BookID, Book IDunno

In my previous post, I raised a few questions about BookID regarding potential false positives and unjustified removals. Coker has provided numbers for Smashwords removals, but there was no data on the validity of each of those cases. In my search for that data, I found an article from Nate Hoffelder at The Digital Reader, comparing BookID to YouTube’s ContentID. Scribd’s system (“an automated that checks user uploads for pirated content”—an automated what? My dear, you seem to have forgotten something) works “too well,” he writes, and references Smashwords users who have posted details about receiving false positives on their books.

Hoffelder briefly comments on the implications I raised earlier, albeit with slightly different focus, regarding my skepticism about treating the Smashwords document as the master text:

“this has led to more than a few problems. Whenever an author quoted a court document, public domain work, or other legitimately copyright-free document in their book, Scribd logs the quoted text as belonging to the author and their automated system flags and removes any user-uploaded documents that contain the same text.”

What this task involves: According to the passage quoted at the end of the BookID text, what three kinds of material might an author have quoted in a book? List all three.

Entries supplied:
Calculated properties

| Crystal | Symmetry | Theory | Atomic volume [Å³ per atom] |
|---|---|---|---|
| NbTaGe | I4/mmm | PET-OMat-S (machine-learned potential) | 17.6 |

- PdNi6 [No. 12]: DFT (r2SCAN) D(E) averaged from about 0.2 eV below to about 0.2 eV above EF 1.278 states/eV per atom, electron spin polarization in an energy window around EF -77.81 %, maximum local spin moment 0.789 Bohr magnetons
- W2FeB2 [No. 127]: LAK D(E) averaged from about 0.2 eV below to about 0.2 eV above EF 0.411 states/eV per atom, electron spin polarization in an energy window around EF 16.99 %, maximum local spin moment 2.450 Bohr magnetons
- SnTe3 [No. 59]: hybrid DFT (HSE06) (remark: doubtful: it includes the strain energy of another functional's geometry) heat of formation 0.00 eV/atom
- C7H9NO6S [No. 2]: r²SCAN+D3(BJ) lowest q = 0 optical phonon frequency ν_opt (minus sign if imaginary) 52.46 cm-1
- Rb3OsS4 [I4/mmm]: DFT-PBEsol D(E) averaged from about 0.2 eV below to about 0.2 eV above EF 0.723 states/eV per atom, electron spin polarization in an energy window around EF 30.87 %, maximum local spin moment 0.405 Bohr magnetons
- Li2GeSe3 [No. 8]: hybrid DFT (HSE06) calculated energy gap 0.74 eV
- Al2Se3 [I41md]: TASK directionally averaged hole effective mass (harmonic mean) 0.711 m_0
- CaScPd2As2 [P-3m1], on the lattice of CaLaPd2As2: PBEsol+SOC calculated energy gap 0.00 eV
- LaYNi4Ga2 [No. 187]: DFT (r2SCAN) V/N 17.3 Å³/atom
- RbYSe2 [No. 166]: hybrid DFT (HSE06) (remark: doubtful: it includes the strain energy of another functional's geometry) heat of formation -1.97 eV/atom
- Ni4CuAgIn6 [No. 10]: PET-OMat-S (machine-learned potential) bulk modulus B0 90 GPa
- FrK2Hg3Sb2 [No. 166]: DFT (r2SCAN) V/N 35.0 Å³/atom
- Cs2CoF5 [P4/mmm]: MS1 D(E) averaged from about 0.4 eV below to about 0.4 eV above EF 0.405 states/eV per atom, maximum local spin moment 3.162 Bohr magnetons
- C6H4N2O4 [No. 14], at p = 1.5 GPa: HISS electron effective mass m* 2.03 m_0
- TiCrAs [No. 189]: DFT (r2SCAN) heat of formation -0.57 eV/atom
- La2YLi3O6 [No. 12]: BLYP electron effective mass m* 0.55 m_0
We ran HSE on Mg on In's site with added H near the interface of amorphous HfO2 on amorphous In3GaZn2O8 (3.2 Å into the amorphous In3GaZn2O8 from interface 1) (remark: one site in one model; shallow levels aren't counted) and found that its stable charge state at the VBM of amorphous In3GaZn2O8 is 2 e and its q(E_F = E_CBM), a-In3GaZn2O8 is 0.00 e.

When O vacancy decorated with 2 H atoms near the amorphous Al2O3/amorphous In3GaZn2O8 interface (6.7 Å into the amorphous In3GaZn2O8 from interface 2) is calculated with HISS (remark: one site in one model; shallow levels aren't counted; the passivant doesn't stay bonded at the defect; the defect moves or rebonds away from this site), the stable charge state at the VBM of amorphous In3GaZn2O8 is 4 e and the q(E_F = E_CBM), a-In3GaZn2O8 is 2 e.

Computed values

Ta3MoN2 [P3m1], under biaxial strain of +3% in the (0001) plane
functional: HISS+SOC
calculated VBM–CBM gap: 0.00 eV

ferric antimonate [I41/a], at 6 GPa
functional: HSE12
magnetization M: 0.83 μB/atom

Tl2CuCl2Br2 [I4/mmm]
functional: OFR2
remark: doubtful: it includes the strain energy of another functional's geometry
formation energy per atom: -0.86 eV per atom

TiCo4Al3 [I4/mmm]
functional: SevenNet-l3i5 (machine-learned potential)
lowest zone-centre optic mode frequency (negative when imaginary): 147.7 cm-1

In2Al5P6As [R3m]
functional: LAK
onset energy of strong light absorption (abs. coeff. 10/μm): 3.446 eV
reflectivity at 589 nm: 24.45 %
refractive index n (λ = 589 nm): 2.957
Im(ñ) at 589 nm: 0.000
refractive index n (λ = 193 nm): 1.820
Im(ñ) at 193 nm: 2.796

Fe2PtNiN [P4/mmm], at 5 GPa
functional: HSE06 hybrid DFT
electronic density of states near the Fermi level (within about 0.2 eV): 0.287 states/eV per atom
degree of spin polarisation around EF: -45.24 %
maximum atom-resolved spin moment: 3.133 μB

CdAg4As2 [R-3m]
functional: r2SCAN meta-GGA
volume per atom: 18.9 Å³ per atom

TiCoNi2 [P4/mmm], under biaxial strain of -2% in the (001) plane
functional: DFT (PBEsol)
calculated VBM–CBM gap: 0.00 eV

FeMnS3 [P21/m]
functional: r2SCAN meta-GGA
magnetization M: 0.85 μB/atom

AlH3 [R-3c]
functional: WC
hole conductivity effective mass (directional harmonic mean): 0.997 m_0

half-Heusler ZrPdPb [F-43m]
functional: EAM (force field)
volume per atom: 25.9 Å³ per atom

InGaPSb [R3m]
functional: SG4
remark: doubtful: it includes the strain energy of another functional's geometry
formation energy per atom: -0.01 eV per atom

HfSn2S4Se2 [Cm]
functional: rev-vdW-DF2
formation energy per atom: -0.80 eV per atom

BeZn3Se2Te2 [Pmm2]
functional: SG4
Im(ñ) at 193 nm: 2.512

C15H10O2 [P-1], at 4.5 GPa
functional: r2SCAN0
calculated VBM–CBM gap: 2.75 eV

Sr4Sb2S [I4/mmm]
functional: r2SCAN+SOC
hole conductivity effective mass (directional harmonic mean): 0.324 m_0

* * *

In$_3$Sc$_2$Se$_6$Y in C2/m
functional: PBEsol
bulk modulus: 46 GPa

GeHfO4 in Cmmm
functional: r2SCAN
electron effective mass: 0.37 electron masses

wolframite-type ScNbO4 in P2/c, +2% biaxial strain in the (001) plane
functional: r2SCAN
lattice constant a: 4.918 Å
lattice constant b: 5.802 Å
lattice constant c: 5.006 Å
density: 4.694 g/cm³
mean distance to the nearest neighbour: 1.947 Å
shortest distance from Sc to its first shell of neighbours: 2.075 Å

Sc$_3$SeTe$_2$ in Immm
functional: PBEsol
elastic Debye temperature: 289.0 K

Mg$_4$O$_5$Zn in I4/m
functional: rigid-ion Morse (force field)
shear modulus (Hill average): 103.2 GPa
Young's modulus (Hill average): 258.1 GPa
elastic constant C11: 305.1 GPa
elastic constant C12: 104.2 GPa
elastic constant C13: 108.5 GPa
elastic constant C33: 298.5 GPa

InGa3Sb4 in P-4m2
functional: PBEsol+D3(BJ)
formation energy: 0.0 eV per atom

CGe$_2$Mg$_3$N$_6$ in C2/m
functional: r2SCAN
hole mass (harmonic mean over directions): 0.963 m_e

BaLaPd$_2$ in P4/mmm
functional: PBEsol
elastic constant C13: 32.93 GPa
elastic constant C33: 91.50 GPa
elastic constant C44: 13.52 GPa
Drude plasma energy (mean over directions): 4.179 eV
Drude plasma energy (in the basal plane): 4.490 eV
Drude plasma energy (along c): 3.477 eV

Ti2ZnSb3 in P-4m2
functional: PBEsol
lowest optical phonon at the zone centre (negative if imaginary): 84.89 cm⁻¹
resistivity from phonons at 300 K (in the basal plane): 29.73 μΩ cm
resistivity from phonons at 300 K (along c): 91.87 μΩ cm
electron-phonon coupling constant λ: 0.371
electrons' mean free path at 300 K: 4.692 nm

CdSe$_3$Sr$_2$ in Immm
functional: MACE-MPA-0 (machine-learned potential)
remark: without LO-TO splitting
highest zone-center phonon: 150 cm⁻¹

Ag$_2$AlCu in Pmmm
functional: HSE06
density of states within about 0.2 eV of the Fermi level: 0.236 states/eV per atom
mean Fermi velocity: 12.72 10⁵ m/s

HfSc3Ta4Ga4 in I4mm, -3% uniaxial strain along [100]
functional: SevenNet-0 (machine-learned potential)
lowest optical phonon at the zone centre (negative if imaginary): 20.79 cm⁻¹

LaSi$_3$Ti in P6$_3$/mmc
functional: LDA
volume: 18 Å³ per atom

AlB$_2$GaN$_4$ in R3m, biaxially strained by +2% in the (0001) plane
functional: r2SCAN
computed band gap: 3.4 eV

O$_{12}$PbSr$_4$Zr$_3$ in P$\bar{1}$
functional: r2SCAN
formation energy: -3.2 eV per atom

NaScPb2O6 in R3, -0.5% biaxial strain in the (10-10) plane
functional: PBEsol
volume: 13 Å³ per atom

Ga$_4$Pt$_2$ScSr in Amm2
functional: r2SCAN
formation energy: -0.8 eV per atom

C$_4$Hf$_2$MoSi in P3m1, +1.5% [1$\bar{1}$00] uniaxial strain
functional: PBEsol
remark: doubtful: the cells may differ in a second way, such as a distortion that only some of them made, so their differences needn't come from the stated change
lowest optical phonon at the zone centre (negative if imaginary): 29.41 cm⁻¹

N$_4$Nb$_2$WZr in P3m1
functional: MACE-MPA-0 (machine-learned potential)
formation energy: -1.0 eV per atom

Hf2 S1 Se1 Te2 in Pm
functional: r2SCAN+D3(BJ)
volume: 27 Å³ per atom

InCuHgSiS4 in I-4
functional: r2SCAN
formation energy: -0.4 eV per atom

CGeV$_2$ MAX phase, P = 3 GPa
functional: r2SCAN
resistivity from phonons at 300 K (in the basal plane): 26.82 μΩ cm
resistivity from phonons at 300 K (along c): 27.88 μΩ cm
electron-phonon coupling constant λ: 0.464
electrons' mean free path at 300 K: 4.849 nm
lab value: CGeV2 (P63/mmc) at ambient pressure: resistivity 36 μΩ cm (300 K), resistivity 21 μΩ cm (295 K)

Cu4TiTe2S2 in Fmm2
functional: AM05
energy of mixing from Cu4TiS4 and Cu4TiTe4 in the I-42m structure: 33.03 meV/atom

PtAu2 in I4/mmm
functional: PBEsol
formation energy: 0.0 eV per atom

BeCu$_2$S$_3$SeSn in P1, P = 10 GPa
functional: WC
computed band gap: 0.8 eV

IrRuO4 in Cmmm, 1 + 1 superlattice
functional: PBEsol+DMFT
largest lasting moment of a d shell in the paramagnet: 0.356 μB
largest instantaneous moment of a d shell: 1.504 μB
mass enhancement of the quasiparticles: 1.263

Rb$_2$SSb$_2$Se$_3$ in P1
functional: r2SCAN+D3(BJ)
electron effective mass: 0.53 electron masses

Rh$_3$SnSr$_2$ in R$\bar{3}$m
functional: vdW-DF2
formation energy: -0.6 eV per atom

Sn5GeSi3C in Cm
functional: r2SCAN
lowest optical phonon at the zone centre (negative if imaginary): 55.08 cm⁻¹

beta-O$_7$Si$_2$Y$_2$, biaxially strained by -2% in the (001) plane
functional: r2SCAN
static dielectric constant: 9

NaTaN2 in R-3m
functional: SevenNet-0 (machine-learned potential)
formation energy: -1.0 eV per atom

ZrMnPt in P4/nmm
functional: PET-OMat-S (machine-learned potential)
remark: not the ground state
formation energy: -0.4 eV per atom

Answer for this exercise:
- A court document
- A public domain work
- Another legitimately copyright-free document